I am assuming here you want to sync all the 100s of nodes once the application is airborne. I suspect this would flood the network and even potentially affect the machine itself memory-wise. How are you going to maintain the nodes (compaction+repair)?



-----Original Message-----
From: Emalayan Vairavanathan <svemalayan@yahoo.com>
To: user <user@cassandra.apache.org>
Sent: Wed, May 22, 2013 8:31 pm
Subject: Creating namespace and column family from multiple nodes concurrently

Hi all,

I am implementing a distributed application which runs on 100s of machines concurrently.
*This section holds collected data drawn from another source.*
Computed values

formula; symmetry; functional; remark; ΔH_mix relative to Pt3Ga (Pm-3m) and Pd3Ga (Pm-3m) [meV atom⁻¹]
Pd5PtGa2; I4/mmm; WC; doubtful: it includes the strain energy of another functional's geometry; -3.143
NaZn2AlS4 (sodium zinc aluminum sulfide) in I-42m, no. 121 by HSE06 → calculated E_g 3.6 eV
InGaS3 (indium gallium sulfide) in P63/mmc, no. 194 by r²SCAN → calculated E_g 0.3 eV [observed: InGaS3 (P61): band gap 2.73 eV (imaging spectroscopic ellipsometry)]
AlB2PAs2 in Imm2, no. 44, under 5 GPa by r²SCAN → calculated E_g 0.8 eV
Y-Pd-Al compound YPd2Al3 in P6/mmm, no. 191, under biaxial strain of -1.5% in the (10-10) plane by HISS → calculated E_g 0.0 eV
Ti2NbV3N6 in R3 by PBEsol → calculated E_g 0.0 eV
zirconium orthosilicate in F-43m, no. 216, with the lattice vectors of TiSiO4 by v2-sregTM → calculated E_g 4.9 eV [observed: unstrained ZrSiO4 (body-centred tetragonal, I41/amd): band gap 6.5 eV (approximate)]
BaMgAsCl in P4/nmm, no. 129 by HSE06 → calculated E_g 2.2 eV
CaAl2C2 (calcium aluminum carbide) in P-3m1, no. 164 by DD-r²SCANH → calculated E_g 1.8 eV
K2CdFCl3 in Immm, no. 71 by HSE06 → calculated E_g 5.0 eV
Ni-Ag-In compound NiAg3In2 in P-3m1, no. 164 by HISS → calculated E_g 0.0 eV
TiIr in Cmmm, -0.75% biaxial strain in the (001) plane by PBEsol → calculated E_g 0.0 eV [observed: unstrained TiIr (phase not stated): band gap 0 eV (a metal, no gap)]
CsLi2BiBr6 (cesium lithium bismuth bromide) in R-3, no. 148, +1% biaxial (10-10) strain at constant perpendicular cell length by HSE03 → calculated E_g 4.0 eV
Au-Zn compound Au3Zn2 in Immm, no. 71 by HSE12 → calculated E_g 0.0 eV
Pb2Ti3O8 (lead titanium oxide) in C2/m, no. 12, under biaxial strain of +0.5% in the (010) plane by SCAN0 → calculated E_g 4.0 eV
Ti2TaS5Se in P3m1, no. 156 by MS1 → calculated E_g 0.0 eV
AlSiCN in P3m1, no. 156, uniaxially strained by -1.6% along [11-20] by HSE06 → calculated E_g 4.3 eV
magnesium selenide in P4/nmm, no. 129 by DD-r²SCANH → calculated E_g 3.7 eV [observed: MgSe (zinc blende, F-43m): band gap 4.05 eV (300 K)]
Ti2TaW5 in C2/m, +3% biaxial strain in the (001) plane by PBEsol → calculated E_g 0.0 eV
AgCuAlGaTe4 in I-4, no. 82 by HSE06 → calculated E_g 1.0 eV
MgAl2Se4 (magnesium aluminum selenide) in I-42m, no. 121 by evGW0@r²SCAN → calculated E_g 3.8 eV
Mn-Co-Pt-Au compound MnCoPtAu in Pmmm, no. 47 by PBEsol (remark: not the ground state) → calculated E_g 0.0 eV
Sr-Pd-Al compound SrPdAl3 in I4mm, no. 107, applied [001]–[110] shear of +3.38% by PBEsol → calculated E_g 0.0 eV
Nb-Al compound Nb2Al in I4/mcm, no. 140 by mBEEF → calculated E_g 0.0 eV [observed: Nb2Al (P42/mnm): band gap 0 eV (a metal, no gap)]
cubic gallium(III) arsenide, applied [001]–[110] shear of +4.5% by r²SCAN → calculated E_g 0.8 eV [observed: unstrained GaAs (cubic, F-43m): band gap 1.35 eV]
Simulation summary

Cs3H2F (110) surface (I4/mmm), 6.1 Å thick layer
functional: PBEsol
calculated band gap: 2.4 eV

Zr2Co2Sn (100) surface (P4/mbm), 14.2 Å thick layer
functional: HSE06
calculated band gap: 0.0 eV

Sb2Si2O7 (C2/m)
functional: DD-r²SCANH
calculated band gap: 4.1 eV

SrAu2Ga2Sn (11-20) surface (P-3m1), 9.0 Å thick layer
functional: PBEsol
calculated band gap: 0.0 eV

This application is going to use Cassandra as underlaying storage.

The application creates the schema (name space and column families) during initialization phase.  It seems I have two options to create the schema.

Option - 1 : Using a single node for schema creation.
        Option - 2: Having all the nodes (> 100) to run the same schema creation logic (First, nodes will check whether the schema is already available and then try to create the schema if it is not available already).  

To keep the initialization phase simple, I prefer to go for Option - 2. However I am not sure how Cassandra is going to behave if multiple nodes try to create the same schema (namespace and column families) concurrently. It would be nice if someone can tell me about the implications of Option - 2 with Cassandra version 1.2.2.

Please let me know if you have question.

Thank you